Complete step by step answer:

Let us assume that the edges OA, OB, OC of a unit cube represents the unit vectors ${\mathbf{i}}$, ${\mathbf{j}}$, ${\mathbf{k}}$ respectively.

Let CM be the perpendicular from corner C on the diagonal OP.

Then, since it is a unit cube we have the line segment is $\overrightarrow {{\text{OP}}} = {\mathbf{i}} + {\mathbf{j}} + {\mathbf{k}}$.

Finding the magnitude of the line segment OP using the formula $\sqrt {{a^2} + {b^2} + {c^2}}$, where $a$, $b$, and $c$ represents the coefficients of the unit vectors ${\mathbf{i}}$, ${\mathbf{j}}$, ${\mathbf{k}}$ respectively, we get

$$\Rightarrow \left| {\overrightarrow {{\text{OP}}} } \right| = \sqrt {{1^2} + {1^2} + {1^2}} \\\ \Rightarrow \left| {\overrightarrow {{\text{OP}}} } \right| = \sqrt {1 + 1 + 1} \\\ \Rightarrow \left| {\overrightarrow {{\text{OP}}} } \right| = \sqrt 3 \\\$$

Dividing the line segment by OP by its magnitude the find the unit vector in the direction of$\left| {\overrightarrow {{\text{OP}}} } \right|$, we get

$\Rightarrow \dfrac{{{\mathbf{i}} + {\mathbf{j}} + {\mathbf{k}}}}{{\sqrt 3 }}$

We know that when the diagonals intersect each other in a square, that is, the line segment OM is the projection of side of the square OC on OP from the given diagram, then we have
${\text{OM}} = \overrightarrow {{\text{OC}}} \cdot \left( {{\text{unit vector along }}\overrightarrow {{\text{OP}}} } \right)$.

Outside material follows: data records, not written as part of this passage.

When the (100) intermetallic ZrPdSn surface (space group Pnma) (13.0 Å thick layer) is calculated with r²SCAN, the density of states within about 0.2 eV of the Fermi energy is 0.473 states/eV per atom.

We ran HSE on the (010) surface of Ru3Ga2Al (space group Cmmm) (12.7 Å film) and found that its density of states within about 0.2 eV of the Fermi energy is 0.711 states/eV per atom.

When the (110) face of Y3CoTe (yttrium cobalt telluride) (space group P21/m) (3.5 Å thick layer) is calculated with r²SCAN, the density of states within about 0.2 eV of the Fermi energy is 0.915 states/eV per atom.

We ran r²SCAN on the (101) intermetallic NiAuSn4 surface (space group P4/mmm) (11.2 Å thick layer) (remark: doubtful) and found that its density of states within about 0.2 eV of the Fermi energy is 0.433 states/eV per atom.

We ran r2SCAN+SOC on the (10-11) face of Pd3S2 (palladium sulfide) (space group R32) (17.5 Å thick layer) and found that its density of states within about 0.2 eV of the Fermi energy is 0.400 states/eV per atom.

When the (110) intermetallic Y4PtIn3 surface (space group P4/mmm) (7.5 Å thick layer) is calculated with HSE, the density of states within about 0.2 eV of the Fermi energy is 0.625 states/eV per atom.

When the (100) intermetallic WZnAl2 surface (space group I-4m2) (7.4 Å thick layer) is calculated with HSEsol, the density of states within about 0.2 eV of the Fermi energy is 0.236 states/eV per atom.

We ran SG4 on the (100) intermetallic ScRhAu2 surface (space group I-4m2) (4.0 Å thick layer) (remark: doubtful) and found that its density of states within about 0.2 eV of the Fermi energy is 0.489 states/eV per atom.

We ran WC on the (110) intermetallic TaRu2In surface (space group Fm-3m) (8.9 Å thick layer) (remark: doubtful) and found that its density of states within about 0.2 eV of the Fermi energy is 0.621 states/eV per atom.

We ran DFT-LDA on a (100) film of RuAl8 (about 13 Å thick ({110} on the underlying cubic axes)) and found that its density of states within about 0.2 eV of the Fermi energy is 0.430 states/eV per atom.

When the (11-20) face of Zr2TiNbN4 (zirconium titanium niobium nitride) (space group P-6m2) (4.6 Å thick layer) is calculated with BEEF-vdW, the density of states within about 0.2 eV of the Fermi energy is 0.776 states/eV per atom.

When the (010) intermetallic Mo6Ag surface (space group Fmmm) (11.0 Å thick layer) is calculated with r²SCAN, the density of states within about 0.2 eV of the Fermi energy is 0.689 states/eV per atom.

We ran HSEsol on Hf2CSn (space group R3m) and found that its density of states within about 0.2 eV of the Fermi energy is 0.283 states/eV per atom and its Fermi velocity averaged over the Fermi surface is 7.754 10⁵ m/s.

We ran BEEF-vdW on a (001) slab of intermetallic RuFeIr3 (thickness ≈ 10 Å, indices referred to the ordered cell) and found that its density of states within about 0.2 eV of the Fermi energy is 1.150 states/eV per atom, its electron spin polarization in an energy window around E_F is 1.62 % and its largest on-site spin moment is 2.243 μB.

We ran HISS+SOC on the (110) intermetallic MgYNiCu surface (space group F-43m) (6.9 Å thick layer) and found that its density of states within about 0.2 eV of the Fermi energy is 0.536 states/eV per atom.

We ran N12 on the (110) intermetallic CaYPt2 surface (space group Amm2) (10.0 Å thick layer) and found that its density of states within about 0.2 eV of the Fermi energy is 0.478 states/eV per atom.

We ran v2-sregTM on the (100) intermetallic HfZr2Ga2 surface (space group P4/mbm) (10.8 Å thick layer) and found that its density of states within about 0.2 eV of the Fermi energy is 1.252 states/eV per atom.

When the (11-20) face of ZrV3C4 (zirconium vanadium carbide) (space group R-3m) (7.5 Å thick layer) is calculated with HSE, the density of states within about 0.2 eV of the Fermi energy is 0.324 states/eV per atom.

We ran GGA-PBEsol on the (001) surface of NbNiSi (space group Pnma) (10.5 Å film) and found that its density of states within about 0.2 eV of the Fermi energy is 0.791 states/eV per atom.

When TaWMoSe6 (tantalum tungsten molybdenum selenide) (space group Cm) is calculated with r2SCAN+D3(BJ), the density of states within about 0.2 eV of the Fermi energy is 0.359 states/eV per atom.

When the (110) intermetallic AgSn surface (space group I4/m) (15.0 Å thick layer) is calculated with mTASK, the density of states within about 0.2 eV of the Fermi energy is 0.335 states/eV per atom.

When intermetallic BaPdSn3 (space group I4mm) is calculated with GGA-PBEsol, the density of states within about 0.2 eV of the Fermi energy is 0.343 states/eV per atom.

When the (0001) intermetallic TaNb2Co9 surface (space group R-3m) (6.2 Å thick layer) is calculated with SOGGA, the density of states within about 0.2 eV of the Fermi energy is 1.091 states/eV per atom, the electron spin polarization in an energy window around E_F is -69.43 % and the largest on-site spin moment is 0.973 μB.

When ordered MoSi0.5Ge1.5 (space group Cm) is calculated with HSE12, the density of states within about 0.2 eV of the Fermi energy is 0.050 states/eV per atom.

When the (110) surface of Y2CuGa (space group Fm-3m) (12.3 Å film) is calculated with LDA (VWN) (remark: doubtful), the density of states within about 0.2 eV of the Fermi energy is 0.743 states/eV per atom.

When a (110) slab of intermetallic Fe2CuAl3 (thickness of about 8 Å, with substitution of the outermost Cu by Ag) is calculated with GGA-PBEsol, the density of states within about 0.2 eV of the Fermi energy is 0.750 states/eV per atom, the electron spin polarization in an energy window around E_F is -34.22 % and the largest on-site spin moment is 1.835 μB.

We ran BEEF-vdW on the (311) surface of Rh3Ga (space group Pm-3m) (11.4 Å film) and found that its density of states within about 0.2 eV of the Fermi energy is 1.274 states/eV per atom.

When the (0001) intermetallic VPd3 surface (space group P63/mmc) (8.8 Å thick layer) is calculated with GGA-PBEsol, the density of states within about 0.2 eV of the Fermi energy is 0.776 states/eV per atom, the electron spin polarization in an energy window around E_F is 60.17 % and the largest on-site spin moment is 1.428 μB.

We ran r2SCAN+SOC on the (10-10) Zr3C2N surface (space group P-3m1) (5.7 Å thick layer) and found that its density of states within about 0.2 eV of the Fermi energy is 0.591 states/eV per atom.

We ran BLYP on the (100) face of V5Ge (vanadium germanide) (space group Cmmm) (8.2 Å thick layer) and found that its density of states within about 0.2 eV of the Fermi energy is 1.048 states/eV per atom.

We ran r²SCAN on intermetallic FeCoNi3 (space group I4mm) and found that its density of states within about 0.2 eV of the Fermi energy is 0.893 states/eV per atom, its electron spin polarization in an energy window around E_F is -70.62 % and its largest on-site spin moment is 2.944 μB.

When NdCoGe2 (neodymium cobalt germanide) (space group Cmcm) is calculated with mBEEF, the density of states within about 0.2 eV of the Fermi energy is 0.822 states/eV per atom, the electron spin polarization in an energy window around E_F is 34.63 % and the largest on-site spin moment is 2.924 μB.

Substituting the value of OC and the above unit vector along $\left| {\overrightarrow {{\text{OP}}} } \right|$ in the above equation, we get

$$\Rightarrow {\text{OM}} = {\mathbf{j}} \cdot \left( {\dfrac{{{\mathbf{i}} + {\mathbf{j}} + {\mathbf{k}}}}{{\sqrt 3 }}} \right) \\\ \Rightarrow {\text{OM}} = 0 + \dfrac{1}{{\sqrt 3 }} + 0 \\\ \Rightarrow {\text{OM}} = \dfrac{1}{{\sqrt 3 }} \\\$$

We will use the Pythagorean theorem ${h^2} = {a^2} + {b^2}$, where $h$ is the hypotenuse, $a$ is the height and $b$ is the base of the right-angled triangle.

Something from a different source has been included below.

DFT results

With RPBE on r²SCAN geometries, we obtain for zinc diffusion by exchange with a vacancy in Al3Sc (Pm-3m) (on Al's site, paired with a vacancy of Al, rich limits set by the pure elements or spontaneous vacancies, ignoring other compounds) (remark: the same calculation in r2SCAN missed its lab check; diffusion in real samples may be far faster) an activation energy of diffusion with equilibrium vacancies (Al-rich) of 2.31 eV and an activation energy of diffusion with equilibrium vacancies (Sc-rich) of 1.73 eV.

Applying the Pythagorean theorem in the triangle OCM in the above figure, we get

$$\Rightarrow {\text{O}}{{\text{C}}^2} = {\text{C}}{{\text{M}}^2} + {\text{O}}{{\text{M}}^2} \\\ \Rightarrow {1^2} = {\text{C}}{{\text{M}}^2} + {\left( {\dfrac{1}{{\sqrt 3 }}} \right)^2} \\\ \Rightarrow 1 = {\text{C}}{{\text{M}}^2} + \dfrac{1}{3} \\\$$

Subtracting the above equation by $\dfrac{1}{3}$ on each of the sides, we get

$$\Rightarrow 1 - \dfrac{1}{3} = {\text{C}}{{\text{M}}^2} \\\ \Rightarrow \dfrac{{3 - 1}}{3} = {\text{C}}{{\text{M}}^2} \\\ \Rightarrow {\text{C}}{{\text{M}}^2} = \dfrac{2}{3} \\\$$

Taking the square root on both sides in the above equation, we get

$\Rightarrow {\text{CM}} = \pm \sqrt {\dfrac{2}{3}}$

Since the side can never be negative, the negative value of ${\text{CM}}$ is discarded.

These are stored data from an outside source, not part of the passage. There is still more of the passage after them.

DD-r²SCAN gives interstitial B in α-quartz SiO2 (P3221) (in its lowest form at each charge) (remark: a doubtful state; not checked against measurements) a (3+/1+) charge transition level above the VBM of 4.37 eV, a pressure derivative of the (+3/+1) level position above the valence-band maximum of 95 meV/GPa and a pressure derivative of the (+3/+1) level depth below the conduction-band minimum of 34 meV/GPa.
PBEsol ΔSCF on r²SCAN geometries gives a boron substitutional neighboring a germanium substitutional in diamond cubic elemental silicon (Fd-3m, No. 227) (charge -1, atom: Si with 1 B at 2.07 Å and 3 Si at 2.38 to 2.39 Å, 2.1 Å from the defect) (remark: such values missed their lab check; one k-point can split like atoms by about 0.3 eV; the frozen core may make Si's shifts 10 to 20% too large) a ΔBE(Si 2p) vs. defect-free bulk of -0.30 eV.
r²SCAN-D4//ωB97X-D3(BJ) predicts that the gas-phase dissociative ionization e⁻ + MoCl4(NCMe) → MoCl4⁺ + MeCN + 2 e⁻ (NCMe: acetonitrile) (remark: not checked against measurements) has a thermodynamic threshold energy at 0 K of 9.41 eV.
DFT (r2SCAN) predicts that the (111) coherent twin boundary in GaP (gallium(III) phosphide) (F-43m, No. 216) (rotational twin, εxx = εyy = +2% (x, y in the twin plane)) (remark: not checked against measurements) has a fault energy per unit area of 29.7 mJ/m².
r²SCAN+rVV10 gives initially adsorbate-free monoclinic HfO2(-111) after uptake of 6.9 HBr per nm² (in-plane supercell area: 1.31 nm2) (remark: a rebuilt layer, which a real surface needn't reach) an initial mean Bader charge of surface O later bonded to 2 added H of -1.25 e and a mean net atomic charge (Bader) after modification, surface O with 2 added H neighbors of -1.26 e.
r²SCAN + a Boltzmann size-effect model gives B20 PdAl (orientation-averaged, single crystal, diffuse surface scattering (p = 0)) (remark: not checked against measurements; its bulk resistivity comes from a calculation that missed its lab check; leaves out conduction by topological surface states) a 295 K resistivity of a square nanowire, 5 nm × 5 nm cross-section of 49.3 μΩ·cm, a 295 K resistivity of a square nanowire, 10 nm × 10 nm cross-section of 31.3 μΩ·cm, a 295 K resistivity of a square nanowire, 20 nm × 20 nm cross-section of 22.0 μΩ·cm and a 295 K resistivity of a square nanowire, 50 nm × 50 nm cross-section of 16.4 μΩ·cm.
HSE06 on r²SCAN geometries predicts that the twin lamella with a thickness of 3d (d = interplanar spacing) on (111) in GaSb (gallium(III) antimonide) (F-43m, No. 216) (upper and lower faces combined) has a potential energy offset for electrons across the fault, cation-face side minus anion-face side of -0.016 eV.
B2GP-PLYP-D3(BJ)//ωB97X-D3(BJ) gives the gas-phase dissociative ionization e⁻ + AlH(NMe3) → Al(NMe3) + H⁺ + 2 e⁻ (remark: not checked against measurements) a thermodynamic threshold energy at 0 K of 16.61 eV.
RPBE gives 11 atomic planes of Ta-terminated cubic (rock-salt) TaN(111) sandwiched between two bcc W(110) electrodes (bottom-up layer order, 6:5:6 surface meshes in the common cell, largest strain 1.3%, in-plane misorientation of close-packed rows 19° between layers 1 and 2 and 19° between layers 2 and 3) (remark: the same calculation in r2SCAN missed its lab check; an idealized interface) a work of adhesion between the TaN and the upper W of 4.87 J/m2.
ωB97M-V/SMD//B3LYP-D4 with 12 explicit outer waters plus a DLPNO-CCSD(T) correction found without them predicts that the reaction [CrO3(OH)]⁻ + H2O2 ⇌ [CrO2(O2)(OH)]⁻ + H2O in aqueous solution (ligand, in any protonation state: peroxide) (remark: not checked against measurements, and ωB97M-V/SMD's mean absolute error on binding constants is 1.8 log units; a large T1 diagnostic) has a log Keq at 25 °C of 3.3.
r²SCAN-D4//ωB97X-D3(BJ) gives gaseous GaMe2(OAc) (name: (acetato)dimethylgallium) (remark: not checked against measurements; the ion is at best metastable) an adiabatic electron affinity (anion optimises to a rearranged structure) of -0.07 eV and a vertical detachment energy (VDE) of the structurally rearranged anion of 1.81 eV.
optB88-vdW//rev-vdW-DF2 predicts that Si-precovered Mo(321) (16.2 Si per nm²) with adsorbed H2 (periodic surface cell of 1.11 square nanometres) (remark: the same calculation in rev-vdW-DF2 missed its lab check on clean surfaces; it may split as it lands; it binds differently on the clean surface) has an E_ads − E_ads(clean surface), positive if weaker of 0.32 eV.
DFT (r2SCAN) gives an In atom (neighbours O at 2.02, 2.08 and 2.11 Å; H at 1.82 Å; nearest metal Ga at 2.96 Å; 1.82 Å from the defect) at an O vacancy holding one H (charge +1; as H on metal; the missing O was bonded to 2 In, 1 Ga and 1 Zn; nearest metals In at 2.1 Å, In at 2.2 Å, Ga at 2.2 Å, Zn at 2.6 Å and Zn at 3.6 Å) in amorphous InGaZnO_x (In/Ga/Zn molar ratio 1/3/2) (remark: not checked against measurements; a learned potential made the glass; without the cell's charged background, about 0.2 eV higher per unit of positive charge; with the core hole its sign may differ) an initial-state chemical shift of the In 1s binding energy from its mean in the defect-free film of 0.67 eV and an initial-state In 1s core-level binding energy shift relative to the same atom in the defect-free structure of 0.42 eV.
rev-vdW-DF2 gives CCHCHC/Ni(111) (remark: this method missed its lab check) a formation energy referenced to gas-phase CH4 and H2 of 4.78 eV.
ωB97M-V//PBE0-D3(BJ) predicts that the gas-phase reaction P(tBu)3 → P(tBu)2 + tBu has a bond dissociation enthalpy (BDE) at 298 K of 229.6 kJ mol⁻¹, a ΔG_rxn at 298 K and 1 bar of 159 kJ mol⁻¹, a ΔG_rxn at 500 K and 1 bar of 112 kJ mol⁻¹ and a ΔG_rxn at 700 K and 1 bar of 66 kJ mol⁻¹.
optB88-vdW//r²SCAN+rVV10 gives SiHCl3 adsorbed on hydrogen-passivated Si0.5Ge0.5(100)-(2×1) surface with a single H on every dimer atom (1.22 nm² periodic slab model) (remark: not checked against measurements; one random arrangement of the alloy) a ΔE_ads for the molecularly adsorbed state (negative = stable) of -0.42 eV.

So, the perpendicular distance is $\sqrt {\dfrac{2}{3}}$.

Since options A, B and C do not match with the final answer, so option D is correct.

Note: In solving these types of questions, students should make a diagram for better understanding and label the vertices properly to avoid confusion. One should know that the magnitude of a vector is the length of a line segment and the vector, which has a magnitude 1 is known as the unit vector. Do not use the line segment OP instead of finding the unit vector of OP.